5But he was wounded for our transgressions,
   crushed for our iniquities;
upon him was the punishment that made us whole,
   and by his bruises we are healed.
6All we like sheep have gone astray;
   we have all turned to our own way,
and the Lord has laid on him
   the iniquity of us all.

7He was oppressed, and he was afflicted,
   yet he did not open his mouth;
like a lamb that is led to the slaughter,
   and like a sheep that before its shearers is silent,
   so he did not open his mouth.
8By a perversion of justice he was taken away.
   Who could have imagined his future?
For he was cut off from the land of the living,
   stricken for the transgression of my people.
9They made his grave with the wicked
   and his tomb
* with the rich,*
although he had done no violence,
   and there was no deceit in his mouth.

  

Tonight we gather for a service in the shadows.
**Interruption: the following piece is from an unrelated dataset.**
With Boltzmann equation in r2SCAN, we obtain for cubic ordered InSb0.125As0.875 [F-43m] (remark: without scattering by electrons) a ratio of κ_L in the most conductive direction to that in the least conductive at 300 K (Boltzmann transport, r²SCAN) of 1.00, a 300 K lattice thermal conductivity (LTC) in the lowest-κ direction from r2SCAN Boltzmann transport calculations of 16.43 W/(m K) and a Tr(κ_L)/3 (r2SCAN, T = 300 K) of 16.4 W/(m K). Calculations on trigonal CaMn2As2 [P-3m1] with Boltzmann equation in r2SCAN (remark: without scattering by spins) yield a ratio of κ_L in the most conductive direction to that in the least conductive at 300 K (Boltzmann transport, r²SCAN) of 1.44, a 300 K lattice thermal conductivity (LTC) in the lowest-κ direction from r2SCAN Boltzmann transport calculations of 5.41 W/(m K) and a Tr(κ_L)/3 (r2SCAN, T = 300 K) of 7 W/(m K). Calculations on trigonal ordered Mg0.8Cd0.2Se [P3m1] with Boltzmann equation in r2SCAN+rVV10 yield a ratio of κ_L in the most conductive direction to that in the least conductive at 300 K (Boltzmann transport, r²SCAN) of 2.72, a 300 K lattice thermal conductivity (LTC) in the lowest-κ direction from r2SCAN Boltzmann transport calculations of 3.68 W/(m K), a mean relative phonon linewidth at 300 K (BTE, r2SCAN) of 1.11 % and an average lattice thermal conductivity at 300 K from the Boltzmann transport equation with r2SCAN of 7.90 W/(m K). Calculations on CaMnO3 [Pnma] with Boltzmann equation in r2SCAN (remark: without scattering by spins) yield a ratio of κ_L in the most conductive direction to that in the least conductive at 300 K (Boltzmann transport, r²SCAN) of 1.06, a 300 K lattice thermal conductivity (LTC) in the lowest-κ direction from r2SCAN Boltzmann transport calculations of 8.25 W/(m K) and a Tr(κ_L)/3 (r2SCAN, T = 300 K) of 8.53 W/(m K). In the lab, it shows a thermal conductivity of 4.15 W/(m K) (295 K). With Boltzmann equation in r2SCAN, we obtain for orthorhombic Cr3BO6 [Pnma] (remark: without scattering by spins) a ratio of κ_L in the most conductive direction to that in the least conductive at 300 K (Boltzmann transport, r²SCAN) of 1.10, a minimum over directions of the r2SCAN lattice thermal conductivity (LTC) at 300 K of 32.67 W/(m K) and an average lattice thermal conductivity at 300 K from the Boltzmann transport equation with r2SCAN of 34.03 W/(m K). With Boltzmann equation in r2SCAN, we obtain for tetragonal BaZnAsF [P4/nmm] a ratio of κ_L in the most conductive direction to that in the least conductive at 300 K (Boltzmann transport, r²SCAN) of 1.46, a 300 K lattice thermal conductivity (LTC) in the lowest-κ direction from r2SCAN Boltzmann transport calculations of 3.16 W/(m K), a mode-averaged phonon linewidth normalized by frequency at 300 K with the r2SCAN meta-GGA of 2.3 % and an average lattice thermal conductivity at 300 K from the Boltzmann transport equation with r2SCAN of 4.13 W/(m K). With Boltzmann equation in r2SCAN, we obtain for cubic PbS2 [Fd-3m] a ratio of κ_L in the most conductive direction to that in the least conductive at 300 K (Boltzmann transport, r²SCAN) of 1.00, a 300 K lattice thermal conductivity (LTC) in the lowest-κ direction from r2SCAN Boltzmann transport calculations of 2.93 W/(m K), a mode-averaged phonon linewidth normalized by frequency at 300 K with the r2SCAN meta-GGA of 4.0 % and an average lattice thermal conductivity at 300 K from the Boltzmann transport equation with r2SCAN of 2.93 W/(m K). Calculations on Cd2OTe [I-42d] with Boltzmann equation in r2SCAN+rVV10 (remark: without scattering by electrons) yield a ratio of κ_L in the most conductive direction to that in the least conductive at 300 K (Boltzmann transport, r²SCAN) of 1.09, a 300 K lattice thermal conductivity (LTC) in the lowest-κ direction from r2SCAN Boltzmann transport calculations of 1.88 W/(m K) and an average lattice thermal conductivity at 300 K (r2SCAN+rVV10) of 1.99 W/(m K). Calculations on Bi2Sb2S3 [R-3m] with Boltzmann equation in r2SCAN+rVV10 (remark: without scattering by electrons) yield a ratio of κ_L in the most conductive direction to that in the least conductive at 300 K (Boltzmann transport, r²SCAN) of 6.47, a smallest principal value of the lattice thermal conductivity tensor at 300 K from r²SCAN with van der Waals interactions of 0.51 W/(m K) and an average lattice thermal conductivity at 300 K from the Boltzmann transport equation with r2SCAN of 2.38 W/(m K). With Boltzmann equation in r2SCAN, we obtain for trigonal YbMg2Bi2 [P-3m1] (remark: without scattering by electrons) a ratio of κ_L in the most conductive direction to that in the least conductive at 300 K (Boltzmann transport, r²SCAN) of 1.34, a 300 K lattice thermal conductivity (LTC) in the lowest-κ direction from r2SCAN Boltzmann transport calculations of 3.41 W/(m K) and a Tr(κ_L)/3 (r2SCAN, T = 300 K) of 3.8 W/(m K). In the lab, YbMg2Bi2 (P-3m1) shows a thermal conductivity of 2.8 W/(m K) (polycrystal, 95% dense, 295 K, less the electrons' part, laser flash). Calculations on monoclinic Mg2CdTe3 [Cc] with Boltzmann equation in r2SCAN yield a ratio of κ_L in the most conductive direction to that in the least conductive at 300 K (Boltzmann transport, r²SCAN) of 1.16, a 300 K lattice thermal conductivity (LTC) in the lowest-κ direction from r2SCAN Boltzmann transport calculations of 4.70 W/(m K), a mean relative phonon linewidth at 300 K (BTE, r2SCAN) of 1.10 % and a Tr(κ_L)/3 (r2SCAN, T = 300 K) of 4.96 W/(m K). With Boltzmann equation in r2SCAN, we obtain for monoclinic Li2PdO3 [C2/m] a ratio of κ_L in the most conductive direction to that in the least conductive at 300 K (Boltzmann transport, r²SCAN) of 1.79, a 300 K lattice thermal conductivity (LTC) in the lowest-κ direction from r2SCAN Boltzmann transport calculations of 4.19 W/(m K), a mean relative phonon linewidth at 300 K (BTE, r2SCAN) of 3.67 %, an average lattice thermal conductivity at 300 K from the Boltzmann transport equation with r2SCAN of 6.09 W/(m K) and a r2SCAN orientationally averaged lattice thermal conductivity κ_lat for 20 nm grains at 300 K of 3.16 W/(m K). With Boltzmann equation in r2SCAN+rVV10, we obtain for graţianite (Bi2MnS4) (remark: without scattering by spins) a ratio of κ_L in the most conductive direction to that in the least conductive at 300 K (Boltzmann transport, r²SCAN) of 2.32, a 300 K lattice thermal conductivity (LTC) in the lowest-κ direction from r2SCAN Boltzmann transport calculations of 0.89 W/(m K) and an average lattice thermal conductivity at 300 K (r2SCAN+rVV10) of 1.43 W/(m K). With Boltzmann equation in r2SCAN, we obtain for Fe2SiSe4 [Pnma] (remark: without scattering by spins) a ratio of κ_L in the most conductive direction to that in the least conductive at 300 K (Boltzmann transport, r²SCAN) of 1.81, a 300 K lattice thermal conductivity (LTC) in the lowest-κ direction from r2SCAN Boltzmann transport calculations of 1.50 W/(m K), an average lattice thermal conductivity at 300 K from the Boltzmann transport equation with r2SCAN of 2.13 W/(m K) and a r2SCAN orientationally averaged lattice thermal conductivity κ_lat for 50 nm grains at 300 K of 1.5 W/(m K). With Boltzmann equation in r2SCAN+rVV10, we obtain for rhombohedral ZnInSbSe [R3m] (remark: without scattering by electrons) a ratio of κ_L in the most conductive direction to that in the least conductive at 300 K (Boltzmann transport, r²SCAN) of 1.00, a 300 K lattice thermal conductivity (LTC) in the lowest-κ direction from r2SCAN Boltzmann transport calculations of 3.77 W/(m K) and an average lattice thermal conductivity at 300 K from the Boltzmann transport equation with r2SCAN of 3.78 W/(m K). With Boltzmann equation in r2SCAN, we obtain for SrGeN [P4/nmm] (remark: without scattering by electrons; metallic, and in good metals electrons carry most of the heat; the lattice part leaves out scattering by electrons, so may be too high) a ratio of κ_L in the most conductive direction to that in the least conductive at 300 K (Boltzmann transport, r²SCAN) of 1.11, a minimum over directions of the r2SCAN lattice thermal conductivity (LTC) at 300 K of 3.90 W/(m K) and an average lattice thermal conductivity at 300 K from the Boltzmann transport equation with r2SCAN of 4.05 W/(m K). With Boltzmann equation in r2SCAN+rVV10, we obtain for tetragonal AgCuZnSiTe4 [I-4] a ratio of κ_L in the most conductive direction to that in the least conductive at 300 K (Boltzmann transport, r²SCAN) of 1.27, a 300 K lattice thermal conductivity (LTC) in the lowest-κ direction from r2SCAN Boltzmann transport calculations of 2.34 W/(m K), a r2SCAN+vdW average phonon linewidth-to-frequency ratio at 300 K of 2.0 % and an average lattice thermal conductivity at 300 K from the Boltzmann transport equation with r2SCAN of 2.76 W/(m K). With Boltzmann equation in r2SCAN, we obtain for orthorhombic La2AlTe [Cmcm] (remark: without scattering by electrons or spins; metallic, and in good metals electrons carry most of the heat; the lattice part leaves out scattering by electrons, so may be too high) a ratio of κ_L in the most conductive direction to that in the least conductive at 300 K (Boltzmann transport, r²SCAN) of 3.49, a 300 K lattice thermal conductivity (LTC) in the lowest-κ direction from r2SCAN Boltzmann transport calculations of 2.89 W/(m K) and an average lattice thermal conductivity at 300 K from the Boltzmann transport equation with r2SCAN of 7.48 W/(m K). Calculations on cubic Ca6ZrS8 [Fm-3m] with Boltzmann equation in r2SCAN yield a ratio of κ_L in the most conductive direction to that in the least conductive at 300 K (Boltzmann transport, r²SCAN) of 1.00, a 300 K lattice thermal conductivity (LTC) in the lowest-κ direction from r2SCAN Boltzmann transport calculations of 5.92 W/(m K), a mode-averaged phonon linewidth normalized by frequency at 300 K with the r2SCAN meta-GGA of 1.0 % and an average lattice thermal conductivity at 300 K from the Boltzmann transport equation with r2SCAN of 5.92 W/(m K). Calculations on kesterite-type Cu2ZnGeTe4 with Boltzmann equation in r2SCAN+rVV10 (remark: without scattering by electrons) yield a ratio of κ_L in the most conductive direction to that in the least conductive at 300 K (Boltzmann transport, r²SCAN) of 1.07, a 300 K lattice thermal conductivity (LTC) in the lowest-κ direction from r2SCAN Boltzmann transport calculations of 9.98 W/(m K) and an average lattice thermal conductivity at 300 K from the Boltzmann transport equation with r2SCAN of 10.43 W/(m K). As measured, it has a thermal conductivity of 3.8 W/(m K) (295 K, less the electrons' part, lattice part). Calculations on tetragonal PbCu2FeTe4 [I-42m] with Boltzmann equation in r2SCAN (remark: without scattering by electrons or spins; metallic, and in good metals electrons carry most of the heat; the lattice part leaves out scattering by electrons, so may be too high) yield a ratio of κ_L in the most conductive direction to that in the least conductive at 300 K (Boltzmann transport, r²SCAN) of 1.20, a 300 K lattice thermal conductivity (LTC) in the lowest-κ direction from r2SCAN Boltzmann transport calculations of 3.52 W/(m K) and an average lattice thermal conductivity at 300 K from the Boltzmann transport equation with r2SCAN of 3.98 W/(m K). Calculations on Cu2BeGeS4 [I-42m] with Boltzmann equation in r2SCAN yield a ratio of κ_L in the most conductive direction to that in the least conductive at 300 K (Boltzmann transport, r²SCAN) of 1.09, a 300 K lattice thermal conductivity (LTC) in the lowest-κ direction from r2SCAN Boltzmann transport calculations of 8.74 W/(m K), a mode-averaged phonon linewidth normalized by frequency at 300 K with the r2SCAN meta-GGA of 2.1 % and an average lattice thermal conductivity at 300 K from the Boltzmann transport equation with r2SCAN of 9.28 W/(m K). Calculations on Ag2InAlTe4 [I-4] with Boltzmann equation in r2SCAN+rVV10 yield a ratio of κ_L in the most conductive direction to that in the least conductive at 300 K (Boltzmann transport, r²SCAN) of 1.08, a 300 K lattice thermal conductivity (LTC) in the lowest-κ direction from r2SCAN Boltzmann transport calculations of 1.38 W/(m K), a r2SCAN+vdW average phonon linewidth-to-frequency ratio at 300 K of 3.8 % and an average lattice thermal conductivity at 300 K from the Boltzmann transport equation with r2SCAN of 1.45 W/(m K). With Boltzmann equation in r2SCAN+rVV10, we obtain for orthorhombic Cu2CdGeTe2Se2 [Fmm2] (remark: without scattering by electrons) a ratio of κ_L in the most conductive direction to that in the least conductive at 300 K (Boltzmann transport, r²SCAN) of 1.30, a 300 K lattice thermal conductivity (LTC) in the lowest-κ direction from r2SCAN Boltzmann transport calculations of 3.07 W/(m K) and an average lattice thermal conductivity at 300 K from the Boltzmann transport equation with r2SCAN of 3.61 W/(m K).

We’ve reached Good Friday of holy week. We’ve followed Jesus these past months as he’s traveled, healed the blind, and raised the dead. We’ve traveled into Jerusalem with Jesus. We waved our palms and sang hosanna. We remembered the joy of those gathered for the parade. We remembered their hopes that this Jesus was the Messiah, the new king sent from God, who would overthrow Roman rule and bring Israel into a time of prosperity. We gathered around the wall for Jesus’ intimate last supper. We heard his declaration that there would be a new covenant in his body and blood that would unite all people with God.

 

Tonight, we follow Jesus to the cross. We meet Jesus through the witness of the four Gospels. These four witnesses record seven phrases that Jesus utters from the cross, before his death. Together we will consider them in word, song, prayer, and silence.

 

We’ve come to meet Jesus at the cross. We find that we are not the only ones gathered around the foot of the cross. This is the place where his faithful followers, who scattered at his arrest, have gathered. This is the place where the sick and disabled, who followed him throughout the countryside hoping for healing, have gathered. Where those who didn’t find Jesus to be the king of power and glory they had hoped for have gathered. Where the Roman officials and religious authorities who hoped death would quiet a possible rebellion have gathered.

 

It is here at the cross that we meet our God, most fully revealed. At this cross, in this humility and suffering, we know the true nature of our God. In Jesus Christ on the cross, we meet a God who experiences suffering. This is not a God who is distant from suffering, who is found only in wholeness and joy. This is a God who knows suffering from Jesus’ own experience. Who knows abandonment in Jesus’ betrayal and loneliness on the cross.

 

Jesus’ suffering is good news. It is good news because we are a people who suffer. We are a people who know sin and brokenness. It is good news to me because I know that when I wrap my arms around a loved one, when their story of hurt, betrayal, and brokenness is told through heart-wrenching sobs, I know we’re not alone. God is there. Even when I can’t fathom the pain that person has gone through, Jesus can. Jesus understands.

 

Tonight we hear the last words Jesus speaks before his death. From the cross, Jesus does not say words of condemnation. He does not shout in anger at friends and followers who have turned their backs on him. Rather, he offers words of forgiveness, of love. He cries out in the reality of his suffering. All this because the message that God loves all God has created is important enough to suffer and die for. As we encounter Jesus tonight, I invite you to see where God is especially being revealed to you. Does one of Jesus’ last words answer a questioning in your heart? Does a song verse really say what you’re feeling tonight? Cherish these words. Jesus meets you at the cross.